Internet Guide Logo

What is a URL (Uniform Resource Locator)

Last Edit: 01/08/17
bullet Introduction

A Uniform Resource Locator (URL) is a type of Uniform Resource Identifier (URI) and is a extensible and simple means for identifying a World Wide Web resource - the term "resource" is used in a general sense, common resources are images and electronic documents. Tim Berners-Lee, alongside L. Masinter and M. McCahill, defined URLs as a compact string in RFC1738 and outlined the semantics and syntax of URLs in this document. URLs were used since the launch of the World-Wide Web global information initiative (mid-to-late 1990) and the purpose of URLs was always to locate a resource on the Web.
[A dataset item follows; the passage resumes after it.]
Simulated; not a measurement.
{"formula": "Ba3Cu4Al2", "space_group": "C2/m", "property": "optical response and colour of a metal", "method": {"name": "r²SCAN", "program": "dft", "known_error": "In our tests on 21 metals, its reflectance near 633 nm missed the measured one by 4 percentage points in the median, but by 19 to 28 in copper, TiN and AuAl₂, and in an earlier test by 38 in VN."}, "notes": ["The spectrum is that of independent particles, without local fields or spin–orbit coupling. The free electrons' damping isn't calculated, but taken as 0.1 eV. The transitions between bands are smeared by 0.1 eV, and their lifetimes, which would smooth peaks and dips, are left out.", "A reflectance is a flat surface's at normal incidence, and the colour is that of its mirror reflection in daylight. They and ε are means over polarisations. The film is free-standing and has that mean ε, and the sunlight is AM1.5G. The sphere is far smaller than the wavelength, and a value for a range is a mean over photon energy. The dip is the lowest clear local minimum from 390 to 750 nm, and its place is only rough.", "r²SCAN puts the filled d bands of Cu too high, so any transitions from them begin too low, in a true metal by some tenths of an eV.", "The lowest plasmon is taken as the first energy at which ε₁ rises through zero with an ε₂ under 2, or under 5 if that zero is sharp. The strongest peak of energy loss can lie far higher. Over 8 eV ε₁ often grazes zero, so the plasmon can be many eV wide, and another zero could have counted. Its energy hasn't been tested against measurement."], "values": {"unscreened_plasma_energy_of_free_electrons_eV": 3.05, "least_unscreened_plasma_energy_over_polarisations_eV": 1.56, "polarisation_of_plasmon_and_onset": "in the direction in which the crystal conducts best", "lowest_plasmon_eV": 9.07, "interband_onset_eV": null, "reflectance_percent": {"450 nm": 50, "550 nm": 60, "633 nm": 59, "650 nm": 59}, "permittivity_at_633_nm": {"ε1": -5.6, "ε2": 12}, "dip_in_reflectance": {"wavelength_nm": 400, "reflectance_percent": 33}, "interband_ε2": {"0.5 eV": 66, "0.75 eV": 40, "1 eV": 30, "1.25 eV": 24, "1.5 eV": 18, "2 eV": 12, "3 eV": 5.4, "5 eV": 4.0}, "plasmonic_quality_−ε1/ε2_at_633_nm": 0.46, "colour_CIELAB": {"L*": 81, "a*": -4, "b*": 9, "C*": 10}, "sunlight_absorbed_by_an_opaque_piece_percent": 40, "daylight_through_a_10_nm_film_percent": 39, "width_of_hyperbolic_range_eV": 0.0, "absorption_of_a_small_sphere_in_water_um2_per_um3": {"400 to 700 nm": 32, "700 to 1350 nm": 5.5}, "mean_interband_ε2_from_800_to_2500_nm": 33}, "structure": {"cell": {"a": 11.759, "b": 4.341, "c": 9.346, "beta": 99.85}, "sites": [["Ba", "2a", 0, 0, 0], ["Ba", "4i", 0.3875, 0, 0.6104], ["Cu", "4i", 0.1241, 0, 0.6933], ["Cu", "4i", 0.2576, 0, 0.931], ["Al", "4i", 0.3094, 0, 0.2028]], "relaxed_in": "r²SCAN", "starting_structure": "a calculated one from the Alexandria database"}, "ground_state": {"method": "r²SCAN", "program": "dft", "energy_above_hull_meV_per_atom": 44, "magnetic_order": "none"}, "notes_on_the_results": {"notes": ["The free electrons' plasma energy is 3.05 eV (4.5 along b, 2.4 at 21° from c and 1.6 at 11° from a). The plasmon is given for light polarised in the direction in which the crystal conducts best. That polarisation's ε₁ first rises through zero at 3.02 eV, but with an ε₂ of 3.9 that is too damped to count as a plasmon. With such a loss a zero counts only if its width is under a fifth of its energy, and this one's width is 0.66 eV. The lowest zero that is sharp, or has little loss, is the plasmon at 9.07 eV.", "Up to 8 eV, the mean ε₂ of the transitions between bands has a local peak of 7.8 at 3.5 eV. For light polarised in the direction in which the crystal conducts best, the ε₂ of the transitions between bands is already over 1 at 0.3 eV, the lowest energy that is looked at, so no onset is given. A clear window, in which it stays under 1 just above the plasmon, is looked for only where the plasmon lies under 5 eV.", "At 633 nm, by axis, ε is −11 + 15i at 34° from c, −9.7 + 9.0i along b and 3.3 + 13i at 24° from a. Depending on the polarisation, the reflectance runs from 43 to 68%, a contrast of 26 points by the unrounded values.", "Between 0.5 and 5 eV, a small sphere of it in water absorbs with its most prominent peak at 2.80 eV, where its cross-section for each volume is 57 μm² per μm³ and ε is −2.5 + 3.5i for the polarisation that absorbs most. By 5 eV that cross-section has risen further, to 117. The sphere's plasmon needs ε₁ near −3.5 and a small ε₂.", "From 0.3 eV, the lowest energy that is looked at, to 2.49 eV, ε₁ is negative for one polarisation and positive for another, and that is the widest of several such stretches. But to count as hyperbolic it has to be larger in size than ε₂ in both, and no such range is 0.05 eV wide. Within that stretch it comes nearest at 1.16 eV, where ε is −24 + 19i along b and 7.5 + 15i at 23° from a."]}, "run_times": {"this_property": ["r²SCAN single point with independent-particle optics (9 atoms, 288 k-points, 144-point k-mesh for the optics, 137 bands, k·p interpolation between the k-points): 41 s on 16 vCPUs (AMD EPYC)."]}}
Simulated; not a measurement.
{"formula": "Nb5CrRu4", "space_group": "P4/mmm", "property": "orbital make-up of the electronic states", "method": {"name": "r²SCAN, with Löwdin's projections of the states", "program": "our DFT code", "known_error": "In our tests on 61 crystals, our DFT code and VASP agreed within 0.05 eV on a centre and 1 point on a share nine times in ten, but another choice of orbitals often changes a share by 10 to 60% of itself, and typically moves a centre by 0.1 eV, or by 0.3 for an early metal's d and 0.7 for a metal's p."}, "notes": ["Our DFT code projects the states on free atoms' orbitals, made orthogonal by Löwdin's method, and our own script averages over energy, so counts and shares are approximate.", "A shell's centre is the mean energy of the middle 80% of its filled states, over all its element's atoms, and its marks are the means around their 10% and 90% points. Its count includes its share of the bonds, so a formally empty shell has one too.", "Energies are from the Fermi level, and states are counted down to −12 eV, or −17 for Nb 4d and Cr 3d. A shell may have gaps between its marks, so its centre is a mean and needn't be a level. Weight in a distant band can pull a mark far out, and the centre too.", "Densities of states are of both spins, and are converged to about 5%, except beside narrow peaks and in dips. Those at the Fermi level are averaged over about 0.1 eV, so beside a steep edge they take in its tail.", "The rest of the states lies in shells that aren't named, such as most elements' outer s, or in no orbital, as between the atoms. Most metals' empty p shells aren't projected on, so their neighbours' counts and shares take in part of that weight.", "The remaining notes are on the crystal's structure and ground state.", "r²SCAN puts the magnetic metals Cr, Fe and Co too low in energy beside many of their compounds, so one that has been made can seem unstable, most of all where that element is among its competing phases."], "caution": "The crystal's structure or ground state is in some doubt; see the notes after the results.", "values": {"filled_shells": {"Nb 4d": {"electrons_per_atom": 4.1, "centre_eV": -3.12, "lower_mark_eV": -5.1, "upper_mark_eV": -0.8}, "Cr 3d": {"electrons_per_atom": 5.2, "centre_eV": -1.81, "lower_mark_eV": -3.7, "upper_mark_eV": -0.6}, "Ru 4d": {"electrons_per_atom": 7.2, "centre_eV": -3.33, "lower_mark_eV": -5.0, "upper_mark_eV": -1.5}}, "states_at_the_fermi_level_per_eV_per_atom": 0.52, "mean_states_per_eV_per_atom_in_ranges_from_the_fermi_level": {"−1.5 to 0 eV": 0.64, "−0.3 to 0 eV": 0.57, "0 to 0.3 eV": 0.73, "0 to 1.5 eV": 1.28}, "shares_at_the_fermi_level_percent": {"Nb 4d": 50, "Ru 4d": 34, "Cr 3d": 6, "the rest": 10}, "states_at_the_fermi_level_per_eV_per_atom_of_its_element": {"Nb 4d": 0.52, "Cr 3d": 0.32, "Ru 4d": 0.45}}, "structure": {"cell": {"a": 3.097, "c": 16.285}, "sites": [["Nb", "1a", 0, 0, 0], ["Nb", "2g", 0, 0, 0.2055], ["Nb", "2g", 0, 0, 0.4081], ["Cr", "1d", 0.5, 0.5, 0.5], ["Ru", "2h", 0.5, 0.5, 0.1137], ["Ru", "2h", 0.5, 0.5, 0.3056]], "relaxed_in": "r²SCAN", "starting_structure": "a calculated one from the Alexandria database"}, "ground_state": {"method": "r²SCAN", "program": "our DFT code", "energy_above_hull_meV_per_atom": 66, "magnetic_order": "ferromagnetic", "kind_of_order_is_decided_in_this_method": false}, "notes_on_the_results": {"notes": ["Within 1.5 eV of the Fermi level the density of states, per eV and atom and averaged over about 0.1 eV, is highest (1.61) at the upper end of that range. Within 1.5 eV of the Fermi level it is lowest (0.52) at the Fermi level.", "The remaining notes are on the crystal's structure and ground state.", "The magnetic order is undecided, since the lowest states are too close to rank with confidence. DFT often gives a metal weak moments that the real one lacks, so this one's may not be real."]}, "run_times": {"this_property": ["Our DFT code, r²SCAN single point with density of states (10 atoms, 363 k-points, 1,764-point k-mesh for the density of states, spin-polarised): 41 s on 16 vCPUs (AMD EPYC)."]}}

The syntax of URLs are a sequence of letters, special characters and digits; Berners-Lee has admitted to regretting using two slashes within URLs. Domain names are used within many URLs: therefore, the Domain Name System (DNS) is heavily relied upon for identifying Web resources. URLs are sometimes referred to as 'web addresses'.

bullet URL Syntax

RFC1738, states that the syntax for URLs is separated into two parts: <scheme>:<scheme-specific-part>. A colon has always been used to separate the scheme from the scheme-specific-part.

<scheme>

The scheme within URLs is typically one of the following: http(s), mailto, telnet, news, gopher, tel, data, ftp, irc and file. The syntax for the scheme-specific-part of a URL differs for each scheme, which is shown by the following scheme examples:

<scheme-specific-part>

The syntax for the scheme-specific-part of a URL is usually as follows - for Internet Protocol (IP) based protocols:

//<user>:<password>@<host>:<port>/<url-path>

All or some of the (above) parts of the scheme-specific-part may be excluded.

bullet HTTP Scheme

The most commonly used scheme for locating web resources is the HTTP (HyperText Transfer Protocol) scheme. The HTTP scheme is defined as the following (RFC1738):

http://<host>:<port>/<path>?<searchpart>

If the port is not included, then the default number used is port:80 (assigned by IANA). User and password are not allowed in the HTTP scheme, and path and searchpart do not need to be included. Therefore, the majority of HTTP scheme URLs tend to be: http://<host>. The host part of the HTTP scheme is typically a domain name: such as http://www.example.com. A full stop "." is used to separate the top-level domain from the second and third-level domains in the domain name. Slashes are used to create a hierarchical structure.